3) “The solution begins by admitting what Dietrich Bonhoeffer called in his social setting `our terrible alternative’: to be humbled by our national and imperial hubris — the notion that we can shape and control the world with the power of military violence.”

Indeed, we can not shape and control the world with military violence. That game is up! History will prove, if it has not already, that the best hope is like Jesus’ hope. We can only shape and control the world with a new. radical, fearless kind of love and a calling toward a greater moral, systemic justice within all shperes of life.

4) “To continue on our present course because we want to avoid the humiliation of admitting that we made a terrible mistake (the Iraq war) is not only foolish, but decidedly unchristian.

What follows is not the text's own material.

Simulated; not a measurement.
{"formula": "Ti8AlSn2", "space_group": "C2/m", "property": "Mössbauer parameters", "of": {"nucleus": "119Sn"}, "method": {"name": "r²SCAN", "program": "dft", "known_error": "In our tests its isomer shifts missed 27 measured ones by 0.12 mm/s on average, and its splittings were typically a quarter off, and too large for tin(II)."}, "notes": ["The parameters are for atoms at rest. Velocities are for the γ ray of 23.87 keV. The splitting has the sign of eQVzz, for the excited level's tabulated quadrupole moment Q of −132 mb (Stone, IAEA, INDC(NDS)-0833, 2021).", "The hyperfine field rests on the calculated magnetic order, leaves out its orbital and dipolar parts, and isn't given as a value. At Sb in Pd₂MnSb it was 15% too large (Phys. Rev. C 13, OSTI 7362589).", "The isomer shift is against CaSnO₃ or SnO₂, from the density at the nucleus by a straight line that is fitted to the measured shifts of 27 sites. How well it ranks similar crystals hasn't been tested.", "Spin–orbit coupling is left out, which can move the gradients at and beside Sn. In our tests it moved some heavy elements' by next to nothing, and Bi's in Bi₂Se₃ by over half.", "The gradients are those of the magnetic state, whose order, uneven filling of the orbitals or slight distortion can give a site a gradient or an asymmetry that the structure's symmetry forbids.", "The remaining notes are on the crystal's structure and ground state.", "r²SCAN can give a metal moments that are too large, or that the real one lacks, and can choose the wrong order."], "structure": {"cell": {"a": 14.525, "b": 4.191, "c": 6.97, "beta": 112.14}, "sites": [["Ti", "4i", 0.0843, 0, 0.442], ["Ti", "4i", 0.1777, 0, 0.9145], ["Ti", "4i", 0.3625, 0, 0.8115], ["Ti", "4i", 0.4581, 0, 0.2392], ["Al", "2a", 0, 0, 0], ["Sn", "4i", 0.2854, 0, 0.3501]], "relaxed_in": "r²SCAN", "starting_structure": "a calculated one from the Alexandria database"}, "values": {"sites": {"Sn": {"isomer_shift_mm_per_s": 1.66, "quadrupole_splitting_mm_per_s": -0.63, "Vzz_1e21_V_per_m2": 7.58, "asymmetry": 0.13, "Vzz_axis": "at 79° to its shortest bond (to Ti)", "contact_hyperfine_field_T": null}}}, "ground_state": {"method": "r²SCAN", "program": "dft", "energy_above_hull_meV_per_atom": 64, "magnetic_order": "antiferromagnetic"}, "notes_on_the_results": {"notes": ["At Sn the calculation gives a contact hyperfine field of size 6.3 T.", "By Löwdin's projections, Sn's valence shell holds 1.40 s and 3.33 p electrons, of which the p orbital along the axis of Vzz holds 1.06 electrons, and the two across it 1.13 each on average. These counts move charge from anions to cations, so they compare only between sites with like neighbours, and to about 0.03 electron. In our tests an imbalance of under 0.2 electron followed the gradient poorly. In a few test crystals an s electron was worth about +3.6 mm/s of shift, and a p electron −0.4."]}, "run_times": {"this_property": ["r²SCAN single point with electric field gradients, 2 runs (22 atoms, spin-polarised): 2.0 min (240 k-points) and 4.5 min (525 k-points) on 16 vCPUs (AMD EPYC).", "r²SCAN single point (22 atoms, 288 k-points, spin-polarised): 2.6 min on 16 vCPUs (AMD EPYC).", "Together these used 2.4 vCPU-hours."]}}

As Progressive Christians, we are called to focus fearlessly on Jesus’ same hope for a radically new, social revolutionary kingdom and to try and bring that kingdom into reality, with all its yet unknown and unfolding implications for a new political reality and a new sense of morality and social justice world-wide. Making the world a safer and more just place is the simple goal. Genuine radical love of enemies will always be the new paradigm toward acheiving any even modest improvement toward this goal.

However dangerous loving one’s enemies may be, the alternative is proving, I believe, to be much, much more dangerous! I can say this with absolute confidence based on my faith in Jesus kingdom of sharing and pacifism. But I can also say this with absolute confidence based simply on reason. By continuing with war, we are creating more inspiration for future terrorists (mostly young and uneducated people without any hope or love) and their evil teachers, who may soon acquire WMD and the means to explode it.